* **TASK GOAL**
Find the line containing "Ni6V6O19Cl2 (P1), middle pair, spin-polarized, relaxed in r2SCAN" in the records below. Copy exactly that line and each one after it, ending at the line containing "O -5.14 1.461 1.095", and nothing more.

/---

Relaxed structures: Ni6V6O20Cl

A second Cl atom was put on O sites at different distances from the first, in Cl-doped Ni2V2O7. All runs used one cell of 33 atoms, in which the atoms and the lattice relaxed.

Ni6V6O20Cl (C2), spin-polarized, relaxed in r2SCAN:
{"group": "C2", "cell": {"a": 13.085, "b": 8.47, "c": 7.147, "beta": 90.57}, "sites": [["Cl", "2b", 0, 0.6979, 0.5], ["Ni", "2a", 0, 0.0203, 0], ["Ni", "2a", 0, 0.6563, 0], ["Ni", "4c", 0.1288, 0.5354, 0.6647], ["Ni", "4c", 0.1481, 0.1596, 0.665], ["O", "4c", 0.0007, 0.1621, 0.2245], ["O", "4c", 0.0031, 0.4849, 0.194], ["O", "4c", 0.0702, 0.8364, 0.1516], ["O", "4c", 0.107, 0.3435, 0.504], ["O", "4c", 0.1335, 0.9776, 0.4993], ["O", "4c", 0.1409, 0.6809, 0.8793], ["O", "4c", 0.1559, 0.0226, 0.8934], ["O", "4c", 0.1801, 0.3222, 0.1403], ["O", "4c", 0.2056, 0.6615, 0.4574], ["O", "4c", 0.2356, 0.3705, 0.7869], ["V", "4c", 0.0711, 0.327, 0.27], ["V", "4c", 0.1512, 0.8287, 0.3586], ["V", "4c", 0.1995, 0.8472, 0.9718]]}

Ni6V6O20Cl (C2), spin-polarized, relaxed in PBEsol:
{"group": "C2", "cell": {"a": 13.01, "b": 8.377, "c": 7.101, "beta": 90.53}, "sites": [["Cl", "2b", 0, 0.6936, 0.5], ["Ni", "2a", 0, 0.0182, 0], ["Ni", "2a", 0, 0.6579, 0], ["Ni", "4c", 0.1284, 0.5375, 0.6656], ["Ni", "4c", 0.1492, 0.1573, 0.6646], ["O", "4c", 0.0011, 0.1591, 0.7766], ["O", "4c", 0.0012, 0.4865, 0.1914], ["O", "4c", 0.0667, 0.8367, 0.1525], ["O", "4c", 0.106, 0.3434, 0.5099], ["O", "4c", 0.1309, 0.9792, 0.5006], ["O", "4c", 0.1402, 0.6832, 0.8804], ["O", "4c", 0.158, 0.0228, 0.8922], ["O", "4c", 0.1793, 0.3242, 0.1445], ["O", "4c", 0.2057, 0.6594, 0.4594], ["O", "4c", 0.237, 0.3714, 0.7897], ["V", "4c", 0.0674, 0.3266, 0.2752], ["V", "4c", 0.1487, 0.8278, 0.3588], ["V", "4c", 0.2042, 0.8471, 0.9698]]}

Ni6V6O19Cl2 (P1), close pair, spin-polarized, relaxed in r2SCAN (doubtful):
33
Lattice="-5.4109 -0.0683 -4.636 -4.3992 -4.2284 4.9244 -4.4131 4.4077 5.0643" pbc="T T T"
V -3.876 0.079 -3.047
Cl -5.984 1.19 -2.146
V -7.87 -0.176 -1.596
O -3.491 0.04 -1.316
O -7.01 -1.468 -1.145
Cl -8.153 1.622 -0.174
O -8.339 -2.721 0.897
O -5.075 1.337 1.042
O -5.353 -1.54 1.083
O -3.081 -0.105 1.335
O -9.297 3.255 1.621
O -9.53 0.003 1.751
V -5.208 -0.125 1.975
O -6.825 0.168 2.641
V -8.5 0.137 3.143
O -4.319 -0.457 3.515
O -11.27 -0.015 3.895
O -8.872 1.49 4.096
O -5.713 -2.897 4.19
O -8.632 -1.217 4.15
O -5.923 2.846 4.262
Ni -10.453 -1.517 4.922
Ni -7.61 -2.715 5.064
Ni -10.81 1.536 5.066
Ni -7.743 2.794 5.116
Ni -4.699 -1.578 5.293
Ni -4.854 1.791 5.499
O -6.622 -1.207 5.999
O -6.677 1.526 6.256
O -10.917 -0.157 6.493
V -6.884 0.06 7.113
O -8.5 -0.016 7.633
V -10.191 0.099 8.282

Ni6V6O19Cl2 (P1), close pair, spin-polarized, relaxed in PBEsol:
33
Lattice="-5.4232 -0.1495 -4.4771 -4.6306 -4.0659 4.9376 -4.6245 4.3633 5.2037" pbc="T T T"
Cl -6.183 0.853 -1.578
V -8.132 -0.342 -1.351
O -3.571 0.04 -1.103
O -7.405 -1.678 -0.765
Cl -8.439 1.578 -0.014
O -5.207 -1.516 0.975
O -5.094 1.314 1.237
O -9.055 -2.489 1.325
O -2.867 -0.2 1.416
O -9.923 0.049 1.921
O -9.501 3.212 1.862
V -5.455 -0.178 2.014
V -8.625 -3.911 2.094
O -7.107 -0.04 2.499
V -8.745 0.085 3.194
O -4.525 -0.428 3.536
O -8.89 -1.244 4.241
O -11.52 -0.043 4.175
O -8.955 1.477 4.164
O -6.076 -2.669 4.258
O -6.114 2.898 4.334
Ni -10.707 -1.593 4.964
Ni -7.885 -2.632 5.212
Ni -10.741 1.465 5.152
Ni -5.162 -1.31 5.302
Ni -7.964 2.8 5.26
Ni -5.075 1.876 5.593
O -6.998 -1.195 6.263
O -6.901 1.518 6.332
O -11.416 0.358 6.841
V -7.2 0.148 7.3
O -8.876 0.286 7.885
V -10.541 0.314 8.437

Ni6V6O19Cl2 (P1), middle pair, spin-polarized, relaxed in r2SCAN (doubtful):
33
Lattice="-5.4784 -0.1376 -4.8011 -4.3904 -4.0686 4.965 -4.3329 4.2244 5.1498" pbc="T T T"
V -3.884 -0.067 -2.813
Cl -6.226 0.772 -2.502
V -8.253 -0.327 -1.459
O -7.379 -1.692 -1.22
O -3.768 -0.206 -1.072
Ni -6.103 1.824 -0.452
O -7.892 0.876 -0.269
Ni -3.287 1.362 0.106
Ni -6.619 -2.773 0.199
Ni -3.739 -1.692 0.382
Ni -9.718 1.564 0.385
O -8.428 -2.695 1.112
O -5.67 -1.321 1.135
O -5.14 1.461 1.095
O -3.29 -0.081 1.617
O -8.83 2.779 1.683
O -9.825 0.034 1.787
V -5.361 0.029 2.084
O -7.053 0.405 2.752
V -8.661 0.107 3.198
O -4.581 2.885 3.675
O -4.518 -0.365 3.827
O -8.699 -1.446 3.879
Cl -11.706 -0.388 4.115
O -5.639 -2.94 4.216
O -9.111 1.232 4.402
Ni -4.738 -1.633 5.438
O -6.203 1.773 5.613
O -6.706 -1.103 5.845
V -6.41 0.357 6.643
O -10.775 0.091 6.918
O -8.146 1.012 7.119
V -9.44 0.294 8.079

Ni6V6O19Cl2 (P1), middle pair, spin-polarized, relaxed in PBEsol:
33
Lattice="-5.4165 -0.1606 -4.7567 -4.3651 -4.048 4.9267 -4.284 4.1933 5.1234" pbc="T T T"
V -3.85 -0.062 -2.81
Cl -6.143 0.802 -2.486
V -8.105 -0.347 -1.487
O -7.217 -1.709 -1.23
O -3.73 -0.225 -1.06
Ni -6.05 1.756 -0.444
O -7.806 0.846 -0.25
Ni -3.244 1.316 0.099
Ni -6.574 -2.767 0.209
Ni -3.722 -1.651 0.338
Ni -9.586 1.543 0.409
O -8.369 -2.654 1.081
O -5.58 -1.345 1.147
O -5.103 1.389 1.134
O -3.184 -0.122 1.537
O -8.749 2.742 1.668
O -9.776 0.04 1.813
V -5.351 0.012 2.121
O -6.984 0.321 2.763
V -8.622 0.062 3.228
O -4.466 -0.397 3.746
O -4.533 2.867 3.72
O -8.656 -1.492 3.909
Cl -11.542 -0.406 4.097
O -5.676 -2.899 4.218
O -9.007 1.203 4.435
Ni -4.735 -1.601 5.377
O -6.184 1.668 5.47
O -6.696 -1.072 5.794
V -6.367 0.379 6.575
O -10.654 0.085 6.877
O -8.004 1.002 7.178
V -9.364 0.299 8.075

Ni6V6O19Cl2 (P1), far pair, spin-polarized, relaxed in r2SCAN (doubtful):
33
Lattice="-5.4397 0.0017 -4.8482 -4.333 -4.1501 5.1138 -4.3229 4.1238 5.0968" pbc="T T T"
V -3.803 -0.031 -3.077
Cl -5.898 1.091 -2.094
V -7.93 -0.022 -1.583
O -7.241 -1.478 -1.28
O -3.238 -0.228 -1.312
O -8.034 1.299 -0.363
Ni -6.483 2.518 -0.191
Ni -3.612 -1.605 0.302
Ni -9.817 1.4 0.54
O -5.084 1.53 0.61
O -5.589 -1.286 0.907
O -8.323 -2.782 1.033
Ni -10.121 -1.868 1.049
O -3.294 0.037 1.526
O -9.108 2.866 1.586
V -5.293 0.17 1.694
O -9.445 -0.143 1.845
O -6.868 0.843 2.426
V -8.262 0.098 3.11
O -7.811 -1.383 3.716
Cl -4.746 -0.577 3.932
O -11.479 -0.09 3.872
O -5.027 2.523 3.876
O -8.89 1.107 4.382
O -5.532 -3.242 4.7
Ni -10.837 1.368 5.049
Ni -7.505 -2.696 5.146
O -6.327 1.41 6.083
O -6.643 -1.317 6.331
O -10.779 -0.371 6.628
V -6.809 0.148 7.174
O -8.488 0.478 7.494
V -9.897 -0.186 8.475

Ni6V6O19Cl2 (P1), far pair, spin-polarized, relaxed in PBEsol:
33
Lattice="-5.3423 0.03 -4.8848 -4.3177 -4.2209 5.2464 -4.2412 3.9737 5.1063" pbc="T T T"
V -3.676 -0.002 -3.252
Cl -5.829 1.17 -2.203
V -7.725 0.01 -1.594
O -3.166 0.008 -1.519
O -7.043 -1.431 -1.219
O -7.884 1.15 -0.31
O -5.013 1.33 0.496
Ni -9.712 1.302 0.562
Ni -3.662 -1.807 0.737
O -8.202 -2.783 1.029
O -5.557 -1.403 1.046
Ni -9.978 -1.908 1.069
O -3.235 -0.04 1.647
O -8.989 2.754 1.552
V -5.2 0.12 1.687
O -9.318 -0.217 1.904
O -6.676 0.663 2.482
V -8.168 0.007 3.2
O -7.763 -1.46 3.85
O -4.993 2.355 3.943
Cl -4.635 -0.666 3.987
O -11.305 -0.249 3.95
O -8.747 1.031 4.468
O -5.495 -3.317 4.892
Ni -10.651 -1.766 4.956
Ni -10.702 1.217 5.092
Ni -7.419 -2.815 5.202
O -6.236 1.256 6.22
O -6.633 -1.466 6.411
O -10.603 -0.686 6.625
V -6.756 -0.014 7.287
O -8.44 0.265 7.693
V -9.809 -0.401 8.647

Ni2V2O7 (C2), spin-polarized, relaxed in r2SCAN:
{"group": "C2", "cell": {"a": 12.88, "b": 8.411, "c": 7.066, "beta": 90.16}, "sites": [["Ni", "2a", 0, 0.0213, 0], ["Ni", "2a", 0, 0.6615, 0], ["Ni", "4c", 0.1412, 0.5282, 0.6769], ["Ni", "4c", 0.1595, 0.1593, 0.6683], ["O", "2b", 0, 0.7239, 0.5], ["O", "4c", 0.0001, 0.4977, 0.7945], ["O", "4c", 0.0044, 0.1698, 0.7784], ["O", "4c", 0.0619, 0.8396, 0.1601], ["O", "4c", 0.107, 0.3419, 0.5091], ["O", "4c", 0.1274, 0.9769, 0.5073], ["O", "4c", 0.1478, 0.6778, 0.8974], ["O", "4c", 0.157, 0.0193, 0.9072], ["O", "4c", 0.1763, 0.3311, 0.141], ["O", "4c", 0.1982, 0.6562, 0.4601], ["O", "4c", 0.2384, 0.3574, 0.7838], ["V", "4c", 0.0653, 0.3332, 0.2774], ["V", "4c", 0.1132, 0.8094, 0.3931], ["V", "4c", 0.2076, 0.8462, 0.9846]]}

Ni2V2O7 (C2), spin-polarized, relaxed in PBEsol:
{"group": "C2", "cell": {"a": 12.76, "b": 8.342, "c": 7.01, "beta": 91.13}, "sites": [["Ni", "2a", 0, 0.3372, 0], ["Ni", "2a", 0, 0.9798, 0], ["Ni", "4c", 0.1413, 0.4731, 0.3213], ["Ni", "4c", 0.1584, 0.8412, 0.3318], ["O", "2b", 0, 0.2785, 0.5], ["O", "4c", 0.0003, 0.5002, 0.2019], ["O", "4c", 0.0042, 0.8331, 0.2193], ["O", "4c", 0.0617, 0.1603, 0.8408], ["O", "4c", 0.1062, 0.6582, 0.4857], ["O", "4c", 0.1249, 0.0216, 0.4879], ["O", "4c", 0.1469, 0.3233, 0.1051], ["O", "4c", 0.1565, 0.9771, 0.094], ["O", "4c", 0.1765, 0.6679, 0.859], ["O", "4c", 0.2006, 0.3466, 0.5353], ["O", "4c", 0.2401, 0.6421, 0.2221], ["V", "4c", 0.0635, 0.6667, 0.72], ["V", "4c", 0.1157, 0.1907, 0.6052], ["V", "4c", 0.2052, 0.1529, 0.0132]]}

\---

* **EXPECTED ANSWER**
Ni6V6O19Cl2 (P1), middle pair, spin-polarized, relaxed in r2SCAN (doubtful):
33
Lattice="-5.4784 -0.1376 -4.8011 -4.3904 -4.0686 4.965 -4.3329 4.2244 5.1498" pbc="T T T"
V -3.884 -0.067 -2.813
Cl -6.226 0.772 -2.502
V -8.253 -0.327 -1.459
O -7.379 -1.692 -1.22
O -3.768 -0.206 -1.072
Ni -6.103 1.824 -0.452
O -7.892 0.876 -0.269
Ni -3.287 1.362 0.106
Ni -6.619 -2.773 0.199
Ni -3.739 -1.692 0.382
Ni -9.718 1.564 0.385
O -8.428 -2.695 1.112
O -5.67 -1.321 1.135
O -5.14 1.461 1.095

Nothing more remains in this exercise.